### Description of the task
List every dollar amount given in the court opinion in Johnson v. Eckberg, in order of appearance, and state what each one was.

### Selected extract
BEGIN

Johnson v. Eckberg

94 Ill. App. 634 | Ill. App. Ct. | 1901

Me. Justice Crabtree

delivered the opinion of the court.

Appellee, an infant, by her father as next friend, brought this action against appellant, to recover damages for injury sustained by her in consequence' of being bitten by a dog owned by appellant. The declaration charged in the first count that the defendant owned, harbored and kept a dog having a vicious and ferocious disposition, accustomed to bite mankind as the defendant then knew, which dog attacked the plaintiff while she was in the exercise of ordinary care for her own safety and inflicted the injuries complained of, whereby she was permanently scarred and disfigured and her nerves permanently weakened. The second, third and fourth counts were similar in substance except that the second count alleges that the defendant was the keeper of the dog, the third that the defendant harbored the dog, and the fourth that the defendant was the owner of .the dog. To this declaration the defendant pleaded not guilty. On the first trial of the cause the plaintiff recovered a verdict for $2,000, which was set aside and a new trial granted. On the second trial, the plaintiff had a verdict for $2,250, from which the court required her to remit $750, which was done, whereupon a motion for new trial was overruled and judgment rendered in favor of appellee for $1,500, to reverse which this appeal is prosecuted.

END

### Dataset extract

BEGIN

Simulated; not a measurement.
{"formula": "Ca2VO4", "space_group": "Pbam", "property": "surface energy and band edges", "of": {"face": "(0 1 0)", "termination": "CaO, with O at 1.22 Å beneath it as cut"}, "method": {"name": "r²SCAN+U (U = 1 eV on V) on a slab, with HSE06 for the band edges that are marked so", "program": "dft", "known_error": "Magnets with a gap are untested, and on ten faces of other crystals ionisation energies were on average 0.8 eV too low in r²SCAN and 0.4 eV off in HSE06, and up to 1.7 and 1.1 too low. No slab in those tests had a U."}, "notes": ["The slab was started in the crystal's magnetic order, and no other was tried at the face.", "The band edges are the crystal's own, and leave out the face's states in the gap.", "The moments are sizes, for each element's outermost atoms, however deep those lie. Each is within a sphere whose radius is about 0.4 of its atom's shortest bond, so a change in that bond at the face changes the value by that alone.", "The cut breaks 33.3 Ca–O (2.33 to 2.61 Å) bonds per nm², for the two new faces together.", "In the slab's middle, the orbitals that have a U started from the crystal's own filling. Near its faces they went on from a thinner slab's, which had started from that too. The free atoms were slightly shaken. The outer ions' other fillings weren't searched, and one may lie lower.", "The slab is bare and stoichiometric. A learned potential (PET-OMat) chose its cut and starting positions, from which r²SCAN+U relaxed it, with its middle held. A reconstruction may have been missed.", "The remaining notes are on the crystal's structure and ground state.", "r²SCAN+U can choose the wrong magnetic order, or give one to a crystal that really has none.", "A U can give moments to a compound with one d electron that really has none, as it does the metal SrVO₃, and VO₂, whose ions really pair."], "caution": "Some of these results are doubtful; see the notes after them.", "values": {"surface_energy_J_per_m2": 1.45, "ionisation_energy_eV": 3.34, "electron_affinity_eV": 1.77, "ionisation_energy_hse06_eV": 4.34, "electron_affinity_hse06_eV": 1.19, "gap_at_face_eV": 1.45, "filled_surface_states_above_valence_top_eV": 0.13, "tensile_surface_stress_averaged_over_directions_N_per_m": -0.3, "outer_atoms_move_out_from_slab_middle_A": {"Ca": -0.24, "O": -0.05}, "moment_within_spheres_of_topmost_atoms_μB": {"V": 0.8}, "their_moment_within_spheres_in_the_crystal_μB": {"V": 0.8}}, "structure": {"cell": {"a": 5.657, "b": 9.229, "c": 3.188}, "sites": [["Ca", "4g", 0.0807, 0.3203, 0], ["V", "2b", 0, 0, 0.5], ["O", "4g", 0.2173, 0.0499, 0], ["O", "4h", 0.1223, 0.8149, 0.5]], "relaxed_in": "r²SCAN+U (U = 1 eV on V)", "starting_structure": "a calculated one from the Open Quantum Materials Database", "slab": {"atoms": 42, "thickness_A": 27.7, "surface_cell": {"a": 3.19, "b": 5.66, "gamma": 90.0}}}, "ground_state": {"method": "r²SCAN+U", "program": "dft", "energy_above_hull_meV_per_atom": 24, "magnetic_order": "ferromagnetic", "kind_of_order_is_decided_in_this_method": false}, "notes_on_the_results": {"notes": ["In HSE06 the crystal and the slab may have their open shells in different states, so its band edges are less sure.", "The remaining notes are on the crystal's structure and ground state.", "Another structure of this formula, one built by analogy with a form of Ca₂MnO₄, in space group I4_1/acd, lies 12 meV per atom below the crystal.", "The magnetic order is undecided, since the lowest states are too close to rank with confidence."]}, "run_times": {"this_property": ["The learned potential PET-OMat, first guess at the structure, which DFT may not use (14 atoms): 21 s on 4 vCPUs (AMD EPYC).", "The learned potential PET-OMat, screening and relaxations of candidate slabs, 3 runs (at most 96 atoms): from 45 s (1 face) to 7.1 min (14 faces) on 16 vCPUs (AMD EPYC), summing to 8.6 min.", "r²SCAN+U relaxation in a fixed cell, 10 runs (spin-polarised): from 20 s (14 atoms, 84 k-points, 6 steps) to 8.0 min (84 atoms, 12 k-points, cell with vacuum, 8 steps) on 16 vCPUs (AMD EPYC), summing to 21 min.", "r²SCAN+U single point, 4 runs (14 atoms, spin-polarised): from 11 s (84 k-points) to 46 s (195 k-points) on 4 vCPUs (AMD EPYC), summing to 92 s.", "r²SCAN+U single point, 9 runs (spin-polarised, cell with vacuum): from 20 s (28 atoms, 12 k-points) to 4.2 min (112 atoms, 9 k-points) on 16 vCPUs (AMD EPYC), summing to 15 min.", "r²SCAN+U single point with band energies, 3 runs (spin-polarised, cell with vacuum): from 4.0 min (42 atoms, 28 k-points, bands at 53 k-points) to 8.1 min (112 atoms, 9 k-points, bands at 17 k-points) on 16 vCPUs (AMD EPYC), summing to 18 min.", "r²SCAN+U single point with band energies (14 atoms, 48 k-points, bands at 1 k-point, spin-polarised): 13 s on 4 vCPUs (AMD EPYC).", "HSE06 single point with band energies (14 atoms, 48 k-points, bands at 1 k-point, spin-polarised): 43 s on 16 vCPUs (AMD EPYC).", "HSE06 single point (70 atoms, 4 k-points, spin-polarised, cell with vacuum): 64 min on 32 vCPUs (AMD EPYC).", "HSE06 single point, 2 runs (spin-polarised, cell with vacuum): 10 min (28 atoms, 12 k-points) and 90 min (56 atoms, 6 k-points) on 16 vCPUs (AMD EPYC).", "Together these used 78 vCPU-hours.", "These runs were for 3 cuts of its faces together."]}}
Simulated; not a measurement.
{"formula": "InAlAs2", "space_group": "P-4m2", "property": "dielectric response", "method": {"name": "r²SCAN perturbation theory for the field, and r²SCAN+rVV10 finite displacements for the vibrations, at 0 K", "program": "dft", "known_error": "In our tests against measurements, in r²SCAN, electronic permittivities of main-group and closed-shell compounds were typically 4% too high (65 crystals), and static ones under 20 were 4% off (85, mostly measured at room temperature)."}, "notes": ["In our tests on crystals that have gaps under 1.5 eV and no Pb or Bi, the electronic permittivity was up to 40% off.", "The indices and the reflectance, at normal incidence, hold well below the gap and above the vibrations, and the polarisability is by Clausius and Mossotti's relation. A single permittivity is a mean over directions, and the single index and the reflectance follow from the mean electronic permittivity. The principal indices are listed lowest first, and the birefringence is their spread.", "Tensors have x along a and y in the plane of a and b, and a Born tensor is that of the atom at its site's listed position, with a row for each direction of the field.", "The listed frequencies are harmonic, at Γ and transverse, with each degenerate set given once. Stability away from Γ wasn't calculated.", "The static permittivity is for a cell that keeps its shape, so it leaves out any part from a piezoelectric strain.", "The remaining notes are on the crystal's structure and ground state.", "The gap in r²SCAN+rVV10 is typically 20 to 30% too narrow, by our tests."], "caution": "Some of these results are doubtful; see the notes after them.", "values": {"static_permittivity": 12.2, "electronic_permittivity": 9.79, "ionic_permittivity": 2.42, "refractive_index": 3.13, "principal_refractive_indices": [3.129, 3.129, 3.13], "birefringence": 0.001, "reflectance_below_the_gap": 0.266, "electronic_polarisability_Å3_per_formula_unit": 18.0, "static_permittivity_tensor": [[12.3, 0, 0], [0, 12.3, 0], [0, 0, 12.1]], "electronic_permittivity_tensor": [[9.79, 0, 0], [0, 9.79, 0], [0, 0, 9.79]], "born_charges_e": [{"site": "In", "mean": 2.49, "tensor": [[2.43, 0, 0], [0, 2.43, 0], [0, 0, 2.62]]}, {"site": "Al", "mean": 2.19, "tensor": [[2.26, 0, 0], [0, 2.26, 0], [0, 0, 2.04]]}, {"site": "As", "mean": -2.34, "tensor": [[-2.48, 0, 0], [0, -2.2, 0], [0, 0, -2.33]]}], "infrared_active_frequencies_cm-1": [75, 208, 219, 340, 354], "permittivity_that_each_adds": [0.22, 0.46, 0.61, 0.83, 0.31], "other_optical_frequencies_cm-1": [208], "highest_polar_longitudinal_frequency_cm-1": 371}, "structure": {"cell": {"a": 4.144, "c": 5.875}, "sites": [["In", "1a", 0, 0, 0], ["Al", "1c", 0.5, 0.5, 0.5], ["As", "2g", 0, 0.5, 0.2714]], "relaxed_in": "r²SCAN+rVV10", "starting_structure": "a calculated one, made by putting other elements into a structure from the Materials Project or the Crystallography Open Database and relaxing it with the learned potential PET-OMat"}, "ground_state": {"method": "r²SCAN+rVV10", "program": "dft", "energy_above_hull_meV_per_atom": 12, "magnetic_order": "none"}, "notes_on_the_results": {"notes": ["The least direct gap is only 1.24 eV in r²SCAN, whose gaps are usually too narrow, so the electronic permittivity and the figures that follow from it may be too large. In our tests r²SCAN's ε∞ was 7% above measurement in GaAs, but 29% in Cu₂O, whose band edge has d states.", "Of the 2.42 that the ions add to the mean permittivity, 0.83 comes from the vibration at 340 cm⁻¹ (kinetic energy 73% Al and 27% As), 0.61 from that at 219 cm⁻¹ (67% As and 33% In) and 0.46 from that at 208 cm⁻¹ (60% In and 37% As). The lowest vibration that adds 0.1 or more is at 75 cm⁻¹ (55% As, 28% In and 18% Al), and adds 0.22. The polar vibrations' mean frequency, weighted by what each adds and taken over inverse squares, is 184 cm⁻¹.", "The lowest optical vibration's kinetic energy is 55% As, 28% In and 18% Al, and the highest one's 88% Al and 12% As.", "The remaining notes are on the crystal's structure and ground state.", "Another structure of this formula, one from Alexandria in space group I-42d, lies 12 meV per atom below the crystal."]}, "run_times": {"this_property": ["r²SCAN+rVV10 finite-difference Γ-point phonons with their ground state (4 atoms, 216 k-points): 14 s on 16 vCPUs (AMD EPYC).", "r²SCAN DFPT permittivity and Born charges with their ground state (4 atoms, 216 k-points, 1,000-point k-mesh for the density and further k-points of its own for the field's response): 91 s on 4 vCPUs (AMD EPYC).", "Together these used 9.8 vCPU-minutes."]}}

END

### Solution to this problem
The opinion gives four dollar amounts:
- $2,000 was the verdict the plaintiff recovered on the first trial.
- $2,250 was the verdict the plaintiff had on the second trial.
- $750 was the sum the court required her to remit from the second verdict.
- $1,500 was the judgment rendered in favor of appellee.